On Thursday, May 8, vocalist Fernando “Fher” Olvera of Maná, the biggest Latin Rock Band in the world, joined supporters of Project Selva Negra in inaugurating a sprawling “Endemic Plant Nursery” near Ahuisculco, a small town located 30 kilometers southwest of Guadalajara, near Tala.
The nursery is already caring for over 100,000 seedlings and will soon be supplying trees for planting to organizations like CONAFOR (National Forest Commission) and Carlos Slim’s Carso, the company which is constructing the Macrolibramiento which promises to divert heavy traffic around, instead of through, greater Guadalajara.
I dropped in on Selva Negra project leader Francisco “Paco” Quintero the day after the inauguration to ask a few questions about the nursery, but not really expecting much of a story. To my surprise, I left with an insight into what seems to be an ecologist’s dream come true: a project that benefits nature as well as local communities with funding from organizations seriously interested in reducing their carbon footprints.

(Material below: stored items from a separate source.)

Calculated properties

formula; system; functional; remark; ²⁹Si HFC Axx (principal value of smallest magnitude) [MHz]; ²⁹Si hyperfine parameter A2 (principal values ordered by magnitude) [MHz]; largest-magnitude principal component of A(²⁹Si) [MHz]
Si-I; nearest-neighbor Al_Si–S_Si pair, charge 0, spin 1/2, about Cs symmetry, nucleus: Si with 4 Si at 2.35 to 2.36 Å, 5.77 Å from the atom with the most spin, mean of 2 alike; HSE06 hybrid DFT; the isotropic part lacks core polarization; -29.6; -30.2; -34.8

At the HSE06 hybrid DFT level, RbK2Cs3S6 (Imm2) (remark: doubtful: it includes the strain energy of another functional's geometry) shows an energy of mixing from CsRbS2 and CsKS2 in the Imm2 structure of -0.027 meV/atom.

At the r²SCAN+rVV10//rev-vdW-DF2 level, the reaction RuCp2* + O* → Ru(cyclo[CCHCHCHCH])(Cp)* + OH* on Ru(0001) precovered with 10.1 O per nm² (1.59 nm² cell) (remark: the same calculation in rev-vdW-DF2 missed its lab check on clean surfaces' barriers; the clean surface was searched harder than the layer; it binds differently on the clean surface; the clean surface's cell may differ in width) shows a change in transition-state energy from the clean surface, with both energies relative to the gas of 1.49 eV. According to rev-vdW-DF2, the reaction HCOOH* → HCO* + OH* on Mo(110) precovered with 7.1 F per nm² (1.12 nm² cell) (remark: this method missed its lab check on clean surfaces' barriers; the barrier may be too high, as the path starts above the reactants' lowest state; the layer rearranges into a higher form than its reference, and a lower one may exist) has a change in transition-state energy from the clean surface, with both energies relative to the gas of 0.56 eV.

| crystal | space group | functional | remark | calculated E_gap [eV] | lab value |
|---|---|---|---|---|---|
| Cs2WS4 | Pm | HSE06 hybrid DFT | - | 3.07 | - |
| GaCuI₂ | I4/mcm, #140 | HSE06 hybrid DFT | - | 1.11 | - |
| ordered PdSe₀.₅S₁.₅ | P2₁, #4 | HSE06 hybrid DFT | - | 0.84 | - |
| Na6Si2O6(O2) | P1 | HSE06 hybrid DFT | - | 4.48 | - |
| Fe₂K₃S₄ | P2₁/m, #11 | r2SCAN meta-GGA | - | 1.48 | - |
| Pr5Ru2O12 | C2/m | r2SCAN meta-GGA | 4f levels left out | 1.22 | - |
| LiClO₄·H₂O | P1, #1 | HSE06 hybrid DFT | - | 7.96 | - |
| PI₃·H₂O | Cm, #8 | optB86b-vdW | - | 1.96 | - |
| Na9Sm6NbO16 | P2/m | HSE06 hybrid DFT | 4f levels left out | 5.33 | - |
| Ru₅ReZr₂B | I4mm, #107 | r2SCAN meta-GGA | - | 0.00 | - |
| Ru₂VTa | Fm-3m, #225 | r2SCAN meta-GGA | - | 0.00 | - |
| VTl₃O₄ | P2₁3, #198 | HSE06 hybrid DFT | - | 3.58 | - |
| CdGeAsP | I2₁2₁2₁, #24 | HSE06 hybrid DFT | - | 1.06 | - |
| Li3Bi | P3m1 | r2SCAN meta-GGA | - | 0.48 | Li3Bi (Fm-3m): band gap 0.7 eV (thermal gap) |
| Bi₂RbIF₆ | P-3m1, #164 | DD-r2SCANH with spin-orbit coupling | - | 3.47 | - |
| AgNa₂I₄ | P-1, #2 | r2SCAN meta-GGA | - | 1.53 | - |
| Ir3Ge7-type Mo₃Sb₇ | - | r2SCAN meta-GGA | - | 0.00 | - |
| CsAg2As | I41/amd | r2SCAN+rVV10 | - | 0.83 | - |
| Li2SrBeF6 | F222 | HSE06 hybrid DFT | - | 9.25 | - |
| PbLiBO₃ | P-1, #2 | r2SCAN meta-GGA | - | 3.48 | - |
| Tl2AgSbSe4 | C2/c | HSE06 hybrid DFT | - | 0.00 | - |
| In₂MgS₄ | R-3m, #166 | HSE06 hybrid DFT | - | 2.06 | - |
| ZrI₂ | P2₁/m, #11 | HSE06 hybrid DFT | - | 0.80 | ZrI2 (α (β-MoTe2 type), P21/m): band gap 0.1 eV (approximate, electrical) |
| NaFeO(SO4) | C2/c | r2SCAN meta-GGA | - | 1.14 | - |
| NiK₂As₂ | Cmcm, #63 | HSE06 hybrid DFT | - | 1.41 | - |
| PdLi₂O₂ | Immm, #71 | r2SCANh | - | 2.69 | - |
| BaRhO3 | Pm-3m | DFT (PBEsol) | - | 0.00 | - |
| InLiK | I-42m, #121 | HSE06 hybrid DFT | - | 0.44 | - |
| Na₂S₄O₆·2H₂O | C2, #5 | an optimally tuned hybrid | - | 6.53 | - |
| BaS₂O₇ | P1, #1 | an optimally tuned hybrid with spin-orbit coupling | - | 10.07 | - |
| TlAtF6 | R-3 | G0W0 with spin-orbit coupling | - | 5.54 | - |
| K2PdTe2 | Immm | HSE06 hybrid DFT | - | 0.92 | - |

| Compound | System | Method | Remark | Result |
|---|---|---|---|---|
| polar Pca2₁ ZrO2 containing Mn on 6.25% of cation sites together with compensating O-site vacancies on 3.12% of O sites | zero pressure, one Zr30Mn2O62 SQS | DFT (PBEsol) | - | average clamped static dielectric constant 26.2; low-frequency dielectric constant along [100], the long axis, at constant strain 22.3; ε22^S (static) 27.5; ε33^S (static, polar axis c) 28.8 |
| low-density amorphous structure of InGaZnO4 at 5.53 grams per cubic centimetre | O atom (bonded to 2 In, 1 Ga and 1 Zn at 2.02 to 2.13 Å), pristine structure from quench run 6 | HSE06 on r2SCAN geometries | such values missed their lab check; a learned potential made the glass | ¹⁷O quadrupole coupling C_Q (eQV_zz/h) -2.68 MHz |
| Si3Ge (space group P-4m2) in which Al replaces 1.04% of the Si atoms (3.8×10²⁰ cm⁻³) | ordered alloy, periodic array of neutral dopants, site beside 2 Si and 2 Ge, at the undoped r2SCAN lattice, site symmetry mm2, no spin-orbit coupling | TASK on r2SCAN geometries | not checked against measurements; another form is close in energy, and other methods may prefer it | rigid-band Fermi energy measured downward from the valence band edge of the dopant-free host at matched hole density 0.209 eV; N(EF) of the undoped host with rigid bands at the same hole concentration 3e+21 per eV per cm³ |
| [TiO(H2O)5]2+ = [Ti(OH)3(H2O)3]+ + H+ (aqueous) | - | ωB97M-V/SMD//B3LYP-D4 with 12 explicit outer waters | this method missed its lab check; the method's mean absolute error on like measurements is 1.6 log units | acid dissociation constant (pKa) at 25 °C -0.4; standard Gibbs free energy change for the reaction at 25 °C -2.5 kJ/mol |
| bare (100) face of TiN | C atom (bonded to 3 H and C) of intact adsorbed MeCHO, coverage 0.86 × 10¹⁴ cm⁻² | PBEsol ΔSCF on r2SCAN+rVV10 geometries | its lab check passed, but had no case like this; the hole is probably overscreened in this small cell | Fermi-referenced C 1s XPS binding energy calibrated to a single measured peak 284.88 eV |
| gaseous SiMe2(OAc) | name: (acetato)dimethylsilicon | ωB97M-V//ωB97X-D3(BJ) | not checked against measurements | adiabatic ionization potential 5.17 eV |
| single Ru atom on freestanding pristine monolayer MoS2 in the 1H phase | - | HSE06+rVV10 on r2SCAN+rVV10 geometries | not checked against measurements; assumes that the spin changes freely | through-sheet diffusion barrier from where the atom lands 2.98 eV |
| amorphous Al2O3 with 7.2 OH/nm² | reaction OH* + HexSH → C6H13S* + H2O (HexSH = hexanethiol), A = 1.11 nm² per cell | rev-vdW-DF2//r2SCAN+rVV10 | not checked against measurements; one patch of a glass that a learned potential made; the product isn't quite the equation's; the slab has a lower form | reaction energy from the separated reactants to the separated products -0.14 eV |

Calculated properties

Compound  Space group  Case  Theory  Lowest static frequency in the superlattice at 300 K by SCPH in a potential corrected to r2SCAN [cm⁻¹]  Static frequency of the softest mode that doubles the cell at 300 K by SCPH in a potential corrected to r2SCAN [cm⁻¹]  Static frequency of the lowest optical mode at Γ at 300 K by SCPH in a potential corrected to r2SCAN [cm⁻¹]  Anharmonicity σ, with zero-point motion, at 300 K by SCPH in a potential corrected to r2SCAN  Volume at 300 K by SCPH in a potential corrected to r2SCAN [Å³ per atom]  Vibrational free energy at 300 K by SCPH in a potential corrected to r2SCAN [meV per atom]
Ag5La4Ba  No. 123  temperature: 300  self-consistent phonons (a learned potential corrected by r²SCAN, on DFT's structure as the potential relaxed it when warm)  12  12  24  0.34  29.20  -92.1
GaSc3N2  No. 194  temperature: 300  self-consistent phonons (a learned potential corrected by r²SCAN, on DFT's structure as the potential relaxed it when warm)  38  38  67  0.18  14.40  27.8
Within DFT-r2SCAN, AlCuPt (space group P3m1, #156) is found to have an E_f of -0.37 eV per atom. Within DFT-PBE, AlB2-type niobium diboride is found to have an E_f of -0.69 eV per atom. Experiment gives NbB2 (P6/mmm) a formation enthalpy of -219 kJ/mol (298 K, calorimetry). Within DFT (LDA), Na4IF3 (space group Pm-3m, #221) is found to have an E_f of -2.15 eV per atom. Within DFT-PBEsol, ordered BaTe0.25S0.75 (space group Pm-3m, #221) is found to have an E_f of -1.98 eV per atom. Within DFT-PBEsol, Nb2ZrC3 (space group P-3m1, #164) is found to have an E_f of -0.75 eV per atom. Within DFT-PBEsol, AlB2N2P (space group P3m1, #156) is found to have an E_f of -0.69 eV per atom. W2TaTi (space group P4mm, #99) was studied in DFT-r2SCAN, where its E_f equals 0.00 eV per atom. Within DFT-PBEsol, MoSiAs (space group P4/nmm, #129) is found to have an E_f of -0.34 eV per atom. Cu2KSe2 (space group I4/mmm, #139) was studied in DFT-PBEsol, where its E_f equals -0.53 eV per atom. Al5NbTaTi (space group P4/mmm, #123) was studied in r²SCAN+SOC, where its E_f equals -0.39 eV per atom. LiYSe2 (space group R-3m) was studied in PET-OMAD-S (machine-learned potential), where its E_f equals -1.73 eV per atom. Mo2WNb (space group Fm-3m, #225) was studied in DFT-r2SCAN, where its E_f equals -0.11 eV per atom. Al3GaP2As2 (space group P-4m2, #115) was studied in WC, where its E_f equals -0.47 eV per atom. Cu2YLaO4 (space group P2/m, #10) was studied in rSCAN (remark: doubtful: it includes the strain energy of another functional's geometry), where its E_f equals -2.58 eV per atom. Within DFT-r2SCAN, Sn2CuPd (space group P-3m1, #164) is found to have an E_f of -0.25 eV per atom. InB2N2P (space group P3m1, #156) was studied in DFT-PBEsol, where its E_f equals -0.15 eV per atom.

DFT results

At the a fit to the RPA's screening (on r2SCAN's bands) level, tetragonal CaB2S4 (I-4, no. 82) shows a range-separation parameter μ of 1.31 Å⁻¹.
According to r²SCAN, rhombohedral Ti3Ni2Be7 (R-3m, no. 166) has a volume per atom of 10.7 A^3/atom.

Calculations on orthorhombic Pb₄GeTe₅ (Immm, No. 71) with HSE yield a calculated band gap of 0.94 eV. With LDA, we obtain for CaZrIr2 (P4/mmm) (-4.5% biaxial strain in the (001) plane, other dimensions held) a calculated band gap of 0.00 eV. With GGA-PBEsol, we obtain for Ba3SnS4 (Pmm2) a calculated band gap of 0.93 eV. With GW (G0W0 from PBE), we obtain for hexagonal NaNbS₂ (P6₃/mmc, No. 194) a calculated band gap of 0.99 eV. Calculations on orthorhombic PbZn₄Se₅ (Imm2, No. 44) with revM06 yield a calculated band gap of 3.09 eV. With HSE, we obtain for rhombohedral ScTl₂InCl₆ (R3, No. 146) a calculated band gap of 3.99 eV. With r²SCAN, we obtain for rhombohedral KNa₂Au₃SbP (R3m, No. 160) (+1.6% biaxial strain parallel to (0001), zero out-of-plane strain) a calculated band gap of 0.63 eV. Calculations on orthorhombic CsRb₃H₄Po₄ (Imm2, No. 44) with HISS (remark: doubtful) yield a calculated band gap of 0.72 eV. Calculations on rhombohedral TeSe₂ (R-3m, No. 166) (+3% equibiaxial strain in (0001)) with LDA (VWN) yield a calculated band gap of 0.00 eV. Calculations on trigonal SrCrF₆ (P312, No. 149) (constrained to the SrMoF₆ lattice) with r²SCAN yield a calculated band gap of 0.71 eV. With HISS, we obtain for orthorhombic MgPt₅ (Cmmm, No. 65) (+1.5% uniaxial deformation along [100]) a calculated band gap of 0.00 eV. Calculations on orthorhombic Sr₂PtO₄ (Cmmm, No. 65) with PBE0-1/3 yield a calculated band gap of 4.23 eV. When BeS (F-43m) is measured, the band gap is 5.5 eV. With DD-RSH-CAM, we obtain for wurtzite BeS a calculated band gap of 5.22 eV. With HISS, we obtain for triclinic Na₃LuBrCl₅ (P1, No. 1) a calculated band gap of 6.85 eV. Calculations on monoclinic Cs₂SiS₃ (C2/m, No. 12) (-2.25% uniaxial deformation along [010]) with GGA-PBEsol yield a calculated band gap of 2.85 eV. With r²SCAN, we obtain for monoclinic Ta₂Zr (C2/m, No. 12) a calculated band gap of 0.00 eV.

DFT results

At the rev-vdW-DF2 level, the reaction MoCp(CO)2(NO)* → MoCp(CO)2* + NO* on Mo(110) precovered with 1.1 (Cp) per nm² (1.75 nm² cell) (remark: this method missed its lab check on clean surfaces' barriers; only an estimate, as no saddle converged) shows an apparent activation barrier, referenced to the gas-phase reactant of -5.67 eV.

“The nursery,” Quintero told me, “employs local people and its sales will directly benefit Ahuisculco; however, it represents only a small part of a much bigger picture.”
To help me understand this bigger picture, Quintero took me back to 2010 when Arturo Balderas Torres of ITESO published a paper on reforestation and climate-change mitigation, arising from a project funded by the UK Darwin Initiative. “In his paper Balderas suggested that individuals and organizations should evaluate the damage they are doing to the environment and make up for it in practical ways,” explained Quintero.